Difference between fold and reduce revisted

2.1k views Asked by At

I've been reading a nice answer to Difference between reduce and foldLeft/fold in functional programming (particularly Scala and Scala APIs)? provided by samthebest and I am not sure if I understand all the details:

  • According to the answer (reduce vs foldLeft):

    A big big difference (...) is that reduce should be given a commutative monoid, (...)

    This distinction is very important for Big Data / MPP / distributed computing, and the entire reason why reduce even exists.

    and

    Reduce is defined formally as part of the MapReduce paradigm,

    I am not sure how this two statements combine.
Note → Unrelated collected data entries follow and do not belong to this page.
Output of a DFT surrogate for materials that may not exist (not calculations).

amorphous Al74Si26 by ML-r2SCAN (remark: a learned potential made the glass; the modulus is about 15% above a fully relaxed glass's) -> modulus of elasticity in tension 87 GPa
In4SnTe5 in P-4, (101) surface by ML-r2SCAN+rVV10 -> electron work function 4.44 eV
silica in P3221, Sb on the Si site (Sb(Si)) by ML-r2SCAN with HSE06 band edges (remark: further charges may be stable) -> (0/−1) acceptor level above the valence band 4.47 eV
kesterite-type CZTS, Pr on the Zn site (Pr(Zn)) by ML-r2SCAN with HSE06 band edges (remark: further charges may be stable; 4f levels left out) -> (+1/0) donor level above the valence band 1.26 eV
Au impurity in Cu at T = 550 K by ML-r2SCAN -> grain-boundary segregation free energy ΔG_seg -0.33 eV
glassy Si30.1Mg4.9O65 by ML-r2SCAN (remark: a learned potential made the glass) -> estimated energy gap including band tails 4.68 eV
amorphous Sb44S39Se17 by ML-r2SCAN (remark: a learned potential made the glass) -> εs 24.2
Ti2AgSe4 in P2/m by ML-r2SCAN -> estimated band gap 0.00 eV
TlTmHfSe4 in P-1 by ML-r2SCAN and r2SCAN+rVV10 -> clamped-ion dielectric permittivity ε(∞) 7.55
Hf3Ni7P4 in C2/m by ML-r2SCAN -> plasma energy ħω_p 2.25 eV
glassy FeAsS (atomic ratio Fe:As:S = 62:13:25) by ML-r2SCAN (remark: a learned potential made the glass) -> εs 15.2
VSc2Te5 in P-1 by ML-r2SCAN -> bulk modulus B 31.7 GPa
I impurity in Ir at T = 500 K by ML-r2SCAN -> grain-boundary segregation free energy ΔG_seg -1.82 eV
Ti13Ge4S6N3O2 in Cm, (20-1) surface by an ML model of the study of adsorption in HSE06+D4 (starting from r2SCAN's structures) -> energy of adsorption of hydrogen from D4-corrected HSE06 -0.55 eV
SrSn3Sb6Au14 in I4/mmm, neutral vacant Sn site (Va(Sn)), Sn-rich conditions by ML-r2SCAN -> E_f 0.73 eV
Sr2SiPN2F5 in P-3m1, at a temperature of 300 K by ML-r2SCAN -> isotope-pure lattice thermal conductivity (LTC) 2.90 W/(m K)
CsSbH4(201) slab in Pbam, from the bulk band edges by ML-HSE06 -> ionisation energy 4.91 eV
InLu3B3TeH4N8 in P-4 by ML-r2SCAN and r2SCAN+rVV10 -> clamped-ion dielectric permittivity ε(∞) 5.86
Ag2BaGeF8 in P2/m by ML-r2SCAN -> CBM effective mass 0.57 m0
amorphous SiO2/HfO2 with an oxide layer of 75% Sn and 25% Ac by ML-r2SCAN (remark: a learned potential made the glass; this method failed a lab check; the HfO2 is largely crystalline) -> gate threshold voltage shift -0.219 V
MoBeGeO6 in P1 by ML-r2SCAN -> ΔHf -2.14 eV per atom
TiGeO3(10-10) slab in R-3, from the bulk band edges by ML-HSE06 -> ionisation energy 5.46 eV
InAs(110) on BaSe3(100) by ML-r2SCAN+rVV10 (remark: this method failed a lab check) -> interface separation energy 0.75 J m-2
ZnO(10-10) on SiC(110) [F-43m] by ML-r2SCAN+rVV10 (remark: this method failed a lab check) -> interface separation energy 2.86 J m-2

Can anyone put some light on that?

  • I tested different collections and I haven't seen performance difference between reduce and foldLeft. It looks like ParSeq is a special case, is that right?

  • Do we really need order to define fold?

    we cannot define fold because chunks do not have an ordering and fold only requires associativity, not commutativity.

    Why it couldn't be generalized to unordered collection?

1

There are 1 answers

1
Tomas Petricek On BEST ANSWER

As mentioned in the comments, the term reduce means different thing when used in the context of MapReduce and when used in the context of functional programming.

  • In MapReduce, the system groups the results of the map function by a given key and then calls the reduce operation to aggregate values for each group (so reduce is called once for each group). You can see it as a function (K, [V]) -> R taking the group key K together with all the values belonging to the group [V] and producing some result.

  • In functional programming, reduce is a function that aggregates elements of some collection when you give it an operation that can combine two elements. In other words, you define a function (V, V) -> V and the reduce function uses it to aggregate a collection [V] into a single value V.

When you want to add numbers [1,2,3,4] using + as the function, the reduce function can do it in a number of ways:

  1. It can run from the start and calculate ((1+2)+3)+4)
  2. It can also calculate a = 1+2 and b = 3+4 in parallel and then add a+b!

The foldLeft operation is, by definition always proceeding from the left and so it always uses the evaluation strategy of (1). In fact, it also takes an initial value, so it evaluates something more like (((0+1)+2)+3)+4). This makes foldLeft useful for operations where the order matters, but it also means that it cannot be implemented for unordered collections (because you do not know what "left" is).